**What is being asked**
Answer these points from the forum thread on deleting duplicate rows from a SQL table.
1. From which version of MySQL is `WITH` available?
2. Which program does il Leone Ami say would have taken too much for deleting the duplicates?
3. What alias does the aggregation query give to min(id)?

**Document excerpt**
1

I'm trying to delete a lot of duplicate rows from a SQL table with businesses' codes and businesses' descriptions but I have to keep one for each entry, I have something like 1925 rows and I have 345 rows with duplicates and triple entries, this is the query I used to find duplicates and triple entries:

SELECT codice_ateco_2007, descrizione_ateco_2007, COUNT(*) AS CNT FROM codici_ateco_il_leone GROUP BY codice_ateco_2007, descrizione_ateco_2007 HAVING CNT > 1;

I tried the following but won't work, any of them, when I use CTE I get and error saying unknown function after WITH statement and when I use the other codes like

DELETE
FROM MyDuplicateTable
WHERE ID NOT IN
(
SELECT MAX(ID)
FROM MyDuplicateTable
GROUP BY DuplicateColumn1, DuplicateColumn2, DuplicateColumn3)

it won't work anyway it says I cannot select the table inside the in function.

Is CTE and the other code out of date or what?How can somebody fix this?By the way there also is id PRIMARY KEY in the codici_ateco_il_leone table.

  • `WITH` is only available in MySQL as of version 8.0. Upgrade if you can. – Thorsten Kettner Aug 10 '20 at 14:00
  • On a side note: Ask yourself how did the duplicates make it into the table? If you don't want duplicates, there should be a unique constraint preventing them from being inserted. – Thorsten Kettner Aug 10 '20 at 16:13
  • I know adeco codes are a long list of business types in Italy every business has got One, I imported the table from a PDF i found on their website to a ods to a csv, needles to say the table was full of duplicates and deleting duplicates with Open Office would have taken too much. Thank you. – il Leone Ami Aug 10 '20 at 19:57

2 Answers2

0

One method is row_number() with a join:

delete mdt
    from MyDuplicateTable mdt join
         (select mdt2.*,
                 row_number() over (partition by DuplicateColumn1, DuplicateColumn2, DuplicateColumn3 order by id) as seqnum
          from MyDuplicateTable mdt2
         ) mdt2
         on mdt2.id = mdt.id
    where seqnum > 1;

A similar approach uses aggregation:

delete mdt
    from MyDuplicateTable mdt join
         (select DuplicateColumn1, DuplicateColumn2, DuplicateColumn3, min(id) as min_id
          from MyDuplicateTable mdt2
          group by DuplicateColumn1, DuplicateColumn2, DuplicateColumn3
          having count(*) > 1
         ) mdt2
         using (DuplicateColumn1, DuplicateColumn2, DuplicateColumn3)

**Information provided**

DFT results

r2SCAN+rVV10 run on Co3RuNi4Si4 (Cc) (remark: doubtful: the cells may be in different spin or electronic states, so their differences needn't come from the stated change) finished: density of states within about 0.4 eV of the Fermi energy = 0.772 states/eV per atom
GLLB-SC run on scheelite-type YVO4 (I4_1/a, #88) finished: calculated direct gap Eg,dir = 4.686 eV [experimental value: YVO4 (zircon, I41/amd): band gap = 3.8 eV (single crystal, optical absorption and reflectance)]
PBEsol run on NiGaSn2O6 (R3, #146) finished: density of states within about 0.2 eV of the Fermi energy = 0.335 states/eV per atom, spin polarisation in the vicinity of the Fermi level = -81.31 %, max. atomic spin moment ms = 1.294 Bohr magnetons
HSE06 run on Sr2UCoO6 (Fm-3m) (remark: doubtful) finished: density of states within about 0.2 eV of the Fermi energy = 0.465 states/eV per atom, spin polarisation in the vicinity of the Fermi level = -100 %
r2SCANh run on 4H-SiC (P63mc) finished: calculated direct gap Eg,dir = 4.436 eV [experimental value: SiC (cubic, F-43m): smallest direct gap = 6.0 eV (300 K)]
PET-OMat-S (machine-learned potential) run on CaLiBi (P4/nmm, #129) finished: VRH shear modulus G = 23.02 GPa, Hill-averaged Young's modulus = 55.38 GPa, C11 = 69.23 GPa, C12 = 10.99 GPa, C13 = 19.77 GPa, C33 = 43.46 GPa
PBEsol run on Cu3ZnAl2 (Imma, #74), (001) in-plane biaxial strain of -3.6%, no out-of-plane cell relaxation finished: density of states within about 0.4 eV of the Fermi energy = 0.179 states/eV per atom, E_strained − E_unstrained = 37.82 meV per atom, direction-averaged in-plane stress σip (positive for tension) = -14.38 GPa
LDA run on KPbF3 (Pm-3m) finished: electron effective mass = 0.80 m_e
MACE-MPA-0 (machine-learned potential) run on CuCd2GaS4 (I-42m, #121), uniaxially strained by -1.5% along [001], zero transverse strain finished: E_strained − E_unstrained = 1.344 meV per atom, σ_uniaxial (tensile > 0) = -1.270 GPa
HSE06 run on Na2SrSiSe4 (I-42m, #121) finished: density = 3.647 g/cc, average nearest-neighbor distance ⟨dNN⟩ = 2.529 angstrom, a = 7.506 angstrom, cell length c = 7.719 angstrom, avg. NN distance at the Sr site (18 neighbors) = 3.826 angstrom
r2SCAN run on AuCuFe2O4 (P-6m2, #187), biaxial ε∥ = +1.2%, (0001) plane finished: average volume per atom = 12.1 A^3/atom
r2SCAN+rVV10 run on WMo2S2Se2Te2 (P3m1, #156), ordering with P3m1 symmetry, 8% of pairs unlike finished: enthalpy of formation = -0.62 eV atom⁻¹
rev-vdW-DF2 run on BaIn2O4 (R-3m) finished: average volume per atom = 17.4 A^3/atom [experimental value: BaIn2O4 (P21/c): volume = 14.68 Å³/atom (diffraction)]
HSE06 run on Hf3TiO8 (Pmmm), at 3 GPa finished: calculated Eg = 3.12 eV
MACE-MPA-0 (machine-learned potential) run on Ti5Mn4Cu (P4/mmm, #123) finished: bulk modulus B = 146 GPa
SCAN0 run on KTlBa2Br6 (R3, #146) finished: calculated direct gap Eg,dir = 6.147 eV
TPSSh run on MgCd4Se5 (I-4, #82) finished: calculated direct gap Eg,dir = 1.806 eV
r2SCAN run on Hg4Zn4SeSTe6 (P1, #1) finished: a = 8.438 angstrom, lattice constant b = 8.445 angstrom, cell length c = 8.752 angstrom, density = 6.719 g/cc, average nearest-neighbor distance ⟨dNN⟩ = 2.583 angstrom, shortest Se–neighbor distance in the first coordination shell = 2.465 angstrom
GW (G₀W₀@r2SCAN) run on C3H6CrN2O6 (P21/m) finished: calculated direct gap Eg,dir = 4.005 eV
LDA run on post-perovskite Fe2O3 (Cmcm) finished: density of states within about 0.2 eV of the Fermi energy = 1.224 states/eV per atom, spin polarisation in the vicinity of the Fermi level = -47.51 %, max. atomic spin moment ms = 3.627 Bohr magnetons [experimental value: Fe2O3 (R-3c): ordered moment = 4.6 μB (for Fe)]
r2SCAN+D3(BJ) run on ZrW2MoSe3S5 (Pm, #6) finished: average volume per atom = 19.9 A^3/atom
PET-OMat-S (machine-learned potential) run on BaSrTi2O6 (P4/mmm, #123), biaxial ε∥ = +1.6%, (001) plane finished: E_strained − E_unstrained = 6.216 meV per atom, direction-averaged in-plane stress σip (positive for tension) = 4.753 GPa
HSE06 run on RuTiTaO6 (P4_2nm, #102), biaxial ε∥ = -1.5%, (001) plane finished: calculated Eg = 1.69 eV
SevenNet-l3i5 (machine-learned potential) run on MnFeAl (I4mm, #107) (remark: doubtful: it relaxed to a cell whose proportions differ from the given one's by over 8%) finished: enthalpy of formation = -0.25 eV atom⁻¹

**Reply to the task**
1. Version 8.0
2. Open Office
3. min_id